I’d add The Death Wish and Unfinished Crime to the best of Holding. The first tells a story of marital blues and murderous fantasies that turn deadly all the while commenting on the already boring suburban dream of America. Yes, the routine of suburban life was driving people to murder as early as 1935. The second is probaby the earliest book she wrote to comes closest to foreshadowing the kind of book that would soon be the hallmark of Patricia Highsmith. Holding did it decades before her.
It’s always interesting to me that reviewers have to draw comparisons to male writers when talking about Holding. Is it to make her more attractive to male readers? I find her work to be closer to Margaret Millar, Charlotte Armstrong and Dorothy B Hughes who are also underclassed , underappreciated, and hardly read by most of the people who think they know the best of dark crime fiction. And I don’t this has anything to do with their homelife, their looks or the fact they are writing in a “distinctly masculine field”, the least accurate statement you attribute to Holding’s status as a forgotten writer. I think it has more to do with publishing houses not recognizing quality and keeping these women’s books in print.
@ J F Norris The organization Sisters in Crime was founded by crime-writing women,decades after Holding, because they realized not only that women writers got reviewed much less often, but that there were male readers who wouldn’t even try reading them–such that the previous Charlottes and Dorothys had become mere C.s and D.s to try not to discourage sales.
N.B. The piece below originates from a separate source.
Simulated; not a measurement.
{"formula": "CdC10N2H8I2", "space_group": "Cmmm", "property": "relaxed structure and formation energy", "method": {"name": "r²SCAN+rVV10", "program": "dft", "known_error": "On molecular and organic crystals with hydrogen in our tests, none with a Hubbard U, it put 14 formation energies 0.1 eV per atom below their measured enthalpies, and made volumes 5% too small, on average. Its competing phases and elements may have used one too. Put on one zero, their energies agreed within 0.13 meV per atom in nine of ten, but about one magnetic run in fifty ended in another state."}, "notes": ["A learned potential took the relaxation's first steps, and DFT finished it. No distortion of lower symmetry was looked for, except any that an order of spins or orbitals brings, so the crystal may be unstable against one.", "The values with spin–orbit coupling rest on a further run, with no atom moved. All the others leave it out.", "The hull is built from a list of measured and predicted phases of these elements, in the same method. Most of those were relaxed by a learned potential and then loosely by DFT, which in a few left the potential's cell as it was.", "The formation energy leaves out zero-point energy, which matters with so much hydrogen.", "An organic compound can lie far above the hull and still keep, since its bonds change only over high barriers.", "A label such as H1 counts that element's sites, in the structure's order.", "The formation energy is relative to N₂ molecules, H₂ molecules, hcp Cd, graphite and solid I₂.", "Our list of phases has no other structure of this formula, so none was compared.", "The gap in r²SCAN+rVV10 is typically 20 to 30% too narrow, by our tests.", "With spin–orbit coupling a gap in r²SCAN+rVV10 is usually too narrow, so it needn't be nearer the real one than the gap without."], "caution": "Some of these results are doubtful; see the notes after them.", "values": {"formation_energy_eV_per_atom": -0.087, "energy_above_hull_meV_per_atom": 194, "cohesive_energy_eV_per_atom": 4.85, "band_gap_eV": 1.88, "gap_is_direct": false, "least_direct_gap_eV": 2.39, "density_g_per_cm3": 2.73, "volume_Å3_per_atom": 13.81, "magnetic_order": "none", "formation_energy_with_spin_orbit_eV_per_atom": -0.085, "band_gap_with_spin_orbit_eV": 1.78, "least_direct_gap_with_spin_orbit_eV": 2.21, "dimensions_of_bonding": 2, "is_polar": false, "nearest_neighbours_Å": {"H–C": 1.08, "N–C": 1.34, "C–C": 1.38, "N–Cd": 2.35, "Cd–I": 2.99}, "neighbours": {"N": "2 C at 1.34 Å (118° apart) and 1 Cd at 2.35 Å", "H1 and H2": "1 C at 1.08 Å", "Cd": "2 N at 2.35 Å (180° apart) and 4 I at 2.99 Å [CdN₂I₄ octahedron]", "C1": "3 C (2 at 1.40 and 1 at 1.48 Å)", "C2": "1 H at 1.08 Å and 2 C at 1.38 and 1.40 Å (C–C–C 120°)", "C3": "1 H at 1.08 Å, 1 N at 1.34 Å and 1 C at 1.38 Å (N–C–C 123°)", "I": "2 Cd at 2.99 Å (87° apart)"}, "shortest_distances_of_other_pairs_Å": {"Cd–C": 3.25}, "lowest_mixture_of_other_formulas": [{"formula": "Cd(NH3)2I2", "space_group": "C2/m", "share_of_atoms": 0.478, "formation_energy_eV_per_atom": -0.53, "structure_is_by_analogy": true}, {"formula": "C", "share_of_atoms": 0.413}, {"formula": "CH4", "space_group": "I-43m", "share_of_atoms": 0.109, "formation_energy_eV_per_atom": -0.258, "structure_is_from": "the Materials Project"}], "energy_above_that_mixture_meV_per_atom": 194}, "measured": ["Measured at 120 K: a = 11.808 Å, b = 13.097 Å and c = 4.142 Å (Hu et al., CrystEngComm, 2003; COD 7216334). The relaxed volume is 0.8% smaller. In the measured cell, the relaxed fractional coordinates put every atom but H within 0.05 Å of its measured place, and every H within 0.15 Å. A measured place of H is often rough, above all where it was found with X-rays, which hardly see H and put it too near the atom that it is bonded to.", "Measured: volume 13.93 Å³/atom (120 K, diffraction).", "Measured: volume 13.98 Å³/atom (270 K, diffraction).", "Measured: volume 14.05 Å³/atom (180 K, diffraction)."], "structure": {"cell": {"a": 11.78, "b": 13.044, "c": 4.134}, "sites": [["N", "4g", 0.1993, 0, 0], ["H", "8p", 0.0841, 0.3344, 0], ["H", "8p", 0.2077, 0.1576, 0], ["Cd", "2a", 0, 0, 0], ["C", "4g", 0.4373, 0, 0], ["C", "8p", 0.1249, 0.4087, 0], ["C", "8p", 0.2422, 0.4122, 0], ["I", "4j", 0, 0.1659, 0.5]], "relaxed_in": "r²SCAN+rVV10", "before_relaxation": {"source": "a measured one from the Crystallography Open Database", "space_group": "Cmmm", "cell": {"a": 11.808, "b": 13.097, "c": 4.142}, "sites": [["N", "4g", 0.1989, 0, 0], ["H", "8p", 0.087, 0.3439, 0], ["H", "8p", 0.2175, 0.1505, 0], ["Cd", "2a", 0, 0, 0], ["C", "4g", 0.4364, 0, 0], ["C", "8p", 0.1258, 0.4101, 0], ["C", "8p", 0.2409, 0.4143, 0], ["I", "4j", 0, 0.1624, 0.5]]}}, "notes_on_the_results": {"notes": ["In a separate calculation of its elastic constants at 0 K, a strain lowered the structure's energy, so it came out mechanically unstable. These values are for it undistorted.", "The strongest bonds, judged by their lengths, form layers, and the shortest contact between those is H–H at 2.61 Å.", "No moments survive from a start with parallel spins.", "The band gap is indirect, from the zone-boundary point k = (0, 1, 0) to the zone-boundary point k = (0, 1, 0.5). The least direct gap lies at a point near k = (0.3, 0, 0.5). Here k is in the reciprocal axes of the conventional cell."]}, "run_times": {"relaxation_and_ground_state": ["The learned potential PET-MAD, first guess at the structure, which DFT may not use (23 atoms): 14 s on 4 vCPUs (AMD EPYC).", "r²SCAN+rVV10 single point (23 atoms, 40 k-points, spin-polarised): 8 s on 16 vCPUs (AMD EPYC).", "r²SCAN+rVV10 single point (23 atoms, 24 k-points): 10 s on 4 vCPUs (AMD EPYC).", "r²SCAN+rVV10 relaxation, 2 runs (23 atoms): 11 s (150 k-points, 2 steps) and 15 s (40 k-points, 10 steps) on 16 vCPUs (AMD EPYC).", "r²SCAN+rVV10 single point with band energies, 3 runs (23 atoms, 40 k-points): from 7 s (bands at 28 k-points) to 10 s (bands at 53 k-points) on 16 vCPUs (AMD EPYC), summing to 24 s.", "r²SCAN+rVV10+SOC single point with band energies, 2 runs (23 atoms, 24 k-points): 13 s (with a search for the band edges over many further k-points) and 15 s (bands at 12 k-points) on 16 vCPUs (AMD EPYC).", "Together these used 25 vCPU-minutes."]}}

It wasn’t only the publishing houses or even the industry, but culture more generally that didn’t always give these women enough chance to find their readers. (Which makes me wonder, because I can’t think of any–were there any women writing pulp westerns at all, even under pseudonym?) It’s an undeniable shame, but it gives some of us a lot of great work to (re) discover now.
Elisabeth Sanxay Holding was very well reviewed by male reviewers and was a successful popular writer who presumably was read by men as well as women.
John Norris is right that saying she wrote in a “distinctly masculine field” is just dead wrong. Jake Hinkson himself probably realizes this now that Sarah Weinman’s anthology of these women writers has appeared. And Holding herself has been reprinted over the last decade by Stark House, so don’t blame all the publishers. Small publishers have done right by a lot “forgotten” writers and people should make more effort to seek them out.
I don’t know that I would blame “culture” so much as the prominent canon-makers, who, for whatever reasons, ignored a lot of these writers.
Why do you say The Blank Wall is set in California? I was trying to decide if the location was Long Island or Connecticut.
The novel “The Blank Wall” takes place near New York City, I think it’s mostly set on Long Island even though CT is mentioned as well.
The movie “Reckless Moment” (1949, James Mason as Donnelly, Joan Bennett as Lucia) was filmed near Balboa Island, CA. Check it out in the imdb.